McDonnell and other governors, mostly Republicans, have complained that they were not given enough time or information to enable the to decide whether, and how, their states would set up health insurance exchanges or whether they would leave the job to the federal government.
On Friday, the Obama Administration extended the Nov. 16 deadline to Dec. 14, or in some cases to Feb. 15.
By Jan. 1, 2014, Americans will be able to obtain insurance coverage through new online shopping malls known as insurance exchanges. As any as 25 million people are expected to be eligible for federal subsidies averaging about $5,000 a year to help them pay the premiums.

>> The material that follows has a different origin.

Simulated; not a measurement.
{"formula": "SrAl2O4", "space_group": "P2_1", "property": "orbital make-up of the electronic states", "method": {"name": "r²SCAN, with Löwdin's projections of the states", "program": "our DFT code", "known_error": "In our tests on 61 crystals, our DFT code and VASP agreed within 0.05 eV on a centre and 1 point on a share nine times in ten, but another choice of orbitals often changes a share by 10 to 60% of itself, and typically moves a centre by 0.1 eV, or by 0.3 for an early metal's d and 0.7 for a metal's p."}, "notes": ["Our DFT code projects the states on free atoms' orbitals, made orthogonal by Löwdin's method, and our own script averages over energy, so counts and shares are approximate.", "A shell's centre is the mean energy of the middle 80% of its filled states, over all its element's atoms, and its marks are the means around their 10% and 90% points. Its count includes its share of the bonds, so a formally empty shell has one too.", "What a shell has below the lowest energy that is counted, as in the 2s bands of N, O and F, is left out, so its count can be short.", "Energies are from the valence-band top, and states are counted down to −12 eV. A shell may have gaps between its marks, so its centre is a mean and needn't be a level. Weight in a distant band can pull a mark far out, and the centre too.", "The shares of the highest filled and the lowest empty state are means over any states that are degenerate with them. Those within 0.3 eV can differ, since a flatter band nearby can outweigh that state.", "The empty d shell of Sr is projected on for the shares, and not for the counts.", "The d shell of Sr is wide enough to take in part of the neighbours' states, so its weight in the filled states can be too high.", "The remaining notes are on the crystal's structure and ground state.", "The gap in r²SCAN is typically 20 to 30% too narrow, by our tests."], "caution": "Some of these results are doubtful; see the notes after them.", "structure": {"cell": {"a": 5.163, "b": 8.809, "c": 8.446, "beta": 93.5}, "sites": [["Sr", "2a", 0.1991, 0, 0.0302], ["Sr", "2a", 0.2515, 0.993, 0.4898], ["Al", "2a", 0.2001, 0.3229, 0.3199], ["Al", "2a", 0.2224, 0.3247, 0.7081], ["Al", "2a", 0.2711, 0.6547, 0.2001], ["Al", "2a", 0.2882, 0.6619, 0.8099], ["O", "2a", 0.0626, 0.1983, 0.8284], ["O", "2a", 0.0977, 0.8275, 0.7941], ["O", "2a", 0.1015, 0.5092, 0.7323], ["O", "2a", 0.1182, 0.275, 0.513], ["O", "2a", 0.344, 0.5027, 0.3283], ["O", "2a", 0.3537, 0.6064, 0.0082], ["O", "2a", 0.4085, 0.1769, 0.2686], ["O", "2a", 0.4367, 0.8218, 0.264]], "relaxed_in": "r²SCAN", "starting_structure": "a measured one from the Crystallography Open Database"}, "values": {"filled_shells": {"Al 3p": {"electrons_per_atom": 0.7, "centre_eV": -2.76, "lower_mark_eV": -4.0, "upper_mark_eV": -1.3}, "O 2p": {"electrons_per_atom": 5.3, "centre_eV": -1.76, "lower_mark_eV": -4.0, "upper_mark_eV": -0.4}}, "shares_within_0.3_eV_of_the_valence_band_top_percent": {"O 2p": 96, "Sr 4d": 2, "Al 3p": 1, "the rest": 2}, "shares_within_0.3_eV_of_the_conduction_band_bottom_percent": {"Sr 4d": 4, "Al 3p": 3, "O 2p": 3, "the rest": 90}, "shares_of_the_highest_filled_state_percent": {"O 2p": 96, "Sr 4d": 1, "Al 3p": 1, "the rest": 2}, "shares_of_the_lowest_empty_state_percent": {"Sr 4d": 3, "Al 3p": 2, "O 2p": 1, "the rest": 94}}, "ground_state": {"method": "r²SCAN", "program": "our DFT code", "energy_above_hull_meV_per_atom": 0, "magnetic_order": "none"}, "notes_on_the_results": {"notes": ["The rest of the states lies in shells that aren't named, such as most elements' outer s, or in no orbital, as between the atoms. At the conduction-band bottom it is so large that the named shells are a poor description. Most metals' empty p shells aren't projected on, so their neighbours' counts and shares take in part of that weight."]}, "run_times": {"this_property": ["Our DFT code, r²SCAN single point with density of states, 2 runs (28 atoms, 45 k-points, 539-point k-mesh for the density of states): 2.6 to 2.8 min each on 16 vCPUs (AMD EPYC).", "Of these, the runs added for the analysis of the shells used 45 vCPU-minutes.", "Of these, the runs added for the analysis of the band edges used 42 vCPU-minutes."]}}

The exchanges are intended to spark competition among private insurers, encouraging them to hold down premiums and compete to provide the best possible coverage. Although it is essentially a free-market system with what might be called voucher payments to individuals, it rankles Republican governors who apparently would prefer to let their citizens fend for themselves.
Critics say it’s not that the governors hadn’t been given enough information but rather that they were dragging their feet, first hoping the Supreme Court would overturn the law, then hoping that Gov. Mitt Romney would be elected president and would, somehow, repeal Obamacare “on Day One,” as he had often claimed he would do.
Having done nothing for months, the McDonnell Administration began complaining earlier this week that it was feeling rushed.
“States need to understand the federal exchange model and answers remain to be provided as to how the pieces will link together within an exchange partnership between the federal and the state,” McDonnell spokesman Jeff Caldwell told the Washington Business Journal. “We now have 10 days until the first decision is expected. This is not a reasonable timeline given the lack of information provided to states.”
The White House said Friday that if a state wants to run its own exchange its governor must submit a declaration of intent — a simple letter — but said submission of detailed information will not be required until later.
Health and Human Services Secretary Kathleen Sibelius said that, the governors’ whining notwithstanding, “Cosumers in all 50 states and the District of Columbia will have access to insurance through these new marketplaces on Jan. 1, 2014, as scheduled, with no delays.”